Human nature, by itself, is fine. If you’ve raised children, you know babies don’t come into the world nasty and exploitative — they’re nice people! They want support and help and solidarity. And they give love and gratitude. They’re cheerful; they like life. It’s what happens to them as they grow up that turns them into the kind of people you hate to meet. So the problem doesn’t start with human nature but with historical categories.
Oppressions grew. They developed — not out of somebody’s evil mind, but out of material reality. Given certain economic conditions, levels of technology, and the particular development of the forces of production, assorted varieties of subjugation had to happen. When production of “commodities” — goods for sale — became widespread, private ownership arose and with it came new family structures and relations among people. Classes emerged. And to entrench these new classes, new forms of rule developed. The state was born; laws came on the scene. The culture changed.
We live in an epoch in which there coexists class oppression, racism and sexism, heterosexism, ageism, ableism, anti-Semitism, et cetera, et cetera. There’s a name for this kind of society and it’s called capitalism. In its most developed expansionist form, it’s known as imperialism.
Divided we fall
By capitalism, I mean the system that exists on the basis of your unpaid labor. You as a worker produce commodities to be exchanged on the market. You produce not only enough to pay your own wage, but also an added value, a surplus value, over and above the cost of your maintenance.
Capitalism is the all-embracing social context, the all-embracing social content, the all-embracing social cause and beneficiary of every form of oppression and exploitation today. This common context creates the parallels and the similarities between all of us despite our superficial differences of color and sex and age and sexuality. Capitalism is the core that engenders the intersections of all of our struggles, and all of our lives, and all of our problems.

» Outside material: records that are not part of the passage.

Relaxed structures: Ga5AlP2Sb4

Biaxial strain was applied to Ga5AlP2Sb4 in the (001) plane. Positive strain is tensile. Indices refer to the conventional cell of the ordered crystal (C2). The atoms and the rest of the lattice relaxed, so that the only stress is the imposed one.

Ga5AlP2Sb4 (C2), relaxed in PBEsol (VASP):
{"group": "C2", "cell": {"a": 17.558, "b": 5.903, "c": 5.89, "beta": 90.01}, "sites": [["Al", "2a", 0, 0.6362, 0], ["Ga", "2b", 0, 0.1929, 0.5], ["Ga", "4c", 0.1606, 0.1845, 0.0304], ["Ga", "4c", 0.1608, 0.6502, 0.4695], ["P", "4c", 0.0779, 0.4159, 0.2514], ["Sb", "4c", 0.0835, 0.9174, 0.7497], ["Sb", "4c", 0.2463, 0.4175, 0.7506]]}

Ga5AlP2Sb4 (C2), -0.8% biaxial strain in the (001) plane, relaxed in r2SCAN (VASP):
{"group": "C2", "cell": {"a": 17.488, "b": 5.874, "c": 5.945, "beta": 90.03}, "sites": [["Al", "2a", 0, 0.6359, 0], ["Ga", "2b", 0, 0.193, 0.5], ["Ga", "4c", 0.1606, 0.1843, 0.0293], ["Ga", "4c", 0.1607, 0.6505, 0.4704], ["P", "4c", 0.0779, 0.4164, 0.2508], ["Sb", "4c", 0.0832, 0.917, 0.7499], ["Sb", "4c", 0.2464, 0.4174, 0.7504]]}

Ga5AlP2Sb4 (C2), -0.8% biaxial strain in the (001) plane, relaxed in PBEsol (VASP):
{"group": "C2", "cell": {"a": 17.418, "b": 5.856, "c": 5.933, "beta": 90.01}, "sites": [["Al", "2a", 0, 0.6362, 0], ["Ga", "2b", 0, 0.1928, 0.5], ["Ga", "4c", 0.1605, 0.1843, 0.0307], ["Ga", "4c", 0.1608, 0.6503, 0.4691], ["P", "4c", 0.0777, 0.416, 0.2515], ["Sb", "4c", 0.0836, 0.9173, 0.7496], ["Sb", "4c", 0.2459, 0.4175, 0.7507]]}

Ga5AlP2Sb4 (C2), -1.6% biaxial strain in the (001) plane, relaxed in r2SCAN (VASP):
{"group": "C2", "cell": {"a": 17.347, "b": 5.826, "c": 5.986, "beta": 90.02}, "sites": [["Al", "2a", 0, 0.636, 0], ["Ga", "2b", 0, 0.193, 0.5], ["Ga", "4c", 0.1605, 0.1843, 0.0294], ["Ga", "4c", 0.1608, 0.6504, 0.4702], ["P", "4c", 0.0777, 0.4164, 0.2509], ["Sb", "4c", 0.0833, 0.9169, 0.7497], ["Sb", "4c", 0.2462, 0.4175, 0.7505]]}

Ga5AlP2Sb4 (C2), -1.6% biaxial strain in the (001) plane, relaxed in PBEsol (VASP):
{"group": "C2", "cell": {"a": 17.277, "b": 5.808, "c": 5.975, "beta": 90.01}, "sites": [["Al", "2a", 0, 0.6362, 0], ["Ga", "2b", 0, 0.1928, 0.5], ["Ga", "4c", 0.1604, 0.1841, 0.0311], ["Ga", "4c", 0.1608, 0.6505, 0.4687], ["P", "4c", 0.0775, 0.416, 0.2516], ["Sb", "4c", 0.0837, 0.9172, 0.7494], ["Sb", "4c", 0.2455, 0.4176, 0.7508]]}

Ga5AlP2Sb4 (C2), -2.4% biaxial strain in the (001) plane, relaxed in r2SCAN (VASP):
{"group": "C2", "cell": {"a": 17.206, "b": 5.779, "c": 6.026, "beta": 90.02}, "sites": [["Al", "2a", 0, 0.6358, 0], ["Ga", "2b", 0, 0.1932, 0.5], ["Ga", "4c", 0.1604, 0.1841, 0.0295], ["Ga", "4c", 0.1608, 0.6505, 0.4701], ["P", "4c", 0.0776, 0.4165, 0.251], ["Sb", "4c", 0.0833, 0.9168, 0.7495], ["Sb", "4c", 0.2459, 0.4175, 0.7506]]}

Ga5AlP2Sb4 (C2), -2.4% biaxial strain in the (001) plane, relaxed in PBEsol (VASP):
{"group": "C2", "cell": {"a": 17.137, "b": 5.761, "c": 6.018, "beta": 90.0}, "sites": [["Al", "2a", 0, 0.6362, 0], ["Ga", "2b", 0, 0.1928, 0.5], ["Ga", "4c", 0.1603, 0.1839, 0.0315], ["Ga", "4c", 0.1608, 0.6508, 0.4682], ["P", "4c", 0.0774, 0.4161, 0.2518], ["Sb", "4c", 0.0838, 0.9171, 0.7492], ["Sb", "4c", 0.2451, 0.4176, 0.7509]]}

Ga5AlP2Sb4 (C2), -2.4% biaxial strain in the (001) plane, other dimensions held, relaxed in r2SCAN (VASP):
{"group": "C2", "cell": {"a": 17.206, "b": 5.779, "c": 5.906, "beta": 90.03}, "sites": [["Al", "2a", 0, 0.6361, 0], ["Ga", "2b", 0, 0.1927, 0.5], ["Ga", "4c", 0.1605, 0.1844, 0.0305], ["Ga", "4c", 0.1607, 0.6504, 0.4691], ["P", "4c", 0.0775, 0.4163, 0.2511], ["Sb", "4c", 0.0835, 0.9169, 0.7498], ["Sb", "4c", 0.2459, 0.4176, 0.7505]]}

Ga5AlP2Sb4 (C2), -2.4% biaxial strain in the (001) plane, other dimensions held, relaxed in PBEsol (VASP):
{"group": "C2", "cell": {"a": 17.137, "b": 5.761, "c": 5.89, "beta": 90.01}, "sites": [["Al", "2a", 0, 0.6368, 0], ["Ga", "2b", 0, 0.1921, 0.5], ["Ga", "4c", 0.1603, 0.1845, 0.0324], ["Ga", "4c", 0.1608, 0.6503, 0.4673], ["P", "4c", 0.0772, 0.4159, 0.2519], ["Sb", "4c", 0.0841, 0.9172, 0.7494], ["Sb", "4c", 0.2452, 0.4177, 0.7509]]}

Relaxed structures: Sc4AlN5

In Sc4AlN5, every Al atom was replaced by B, Ga, Y or In. Each began in the structure of Sc4AlN5, and the atoms and the lattice relaxed within its symmetry.

Sc4BN5 (C2/m), unstable to distortion according to a learned potential, relaxed in PBE (VASP):
{"group": "C2/m", "cell": {"a": 10.287, "b": 3.013, "c": 7.581, "beta": 115.47}, "sites": [["B", "2c", 0, 0, 0.5], ["N", "2a", 0, 0, 0], ["N", "4i", 0.0824, 0.5, 0.4202], ["N", "4i", 0.2142, 0, 0.8066], ["Sc", "4i", 0.1025, 0.5, 0.8923], ["Sc", "4i", 0.1935, 0, 0.2998]]}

But we do more than intersect.
Intersection as a concept makes me nervous. Because at intersections we meet and then we go away. I don’t like that. I prefer the Hegelian term of interpenetration. When we make contact, we become part of each other. We draw from each other. We reflect each other; we affect each other, without losing our identities. Our oppressions interpenetrate, interact, intersect and meet.
Indeed, each of us is composed of a myriad of intersections, making it impossible to separate ourselves out into special categories. How do I say about myself, “Okay, I’m Jewish: here’s my Jewish part. And there’s my Woman part over there. ” Where’s my human part? God only knows.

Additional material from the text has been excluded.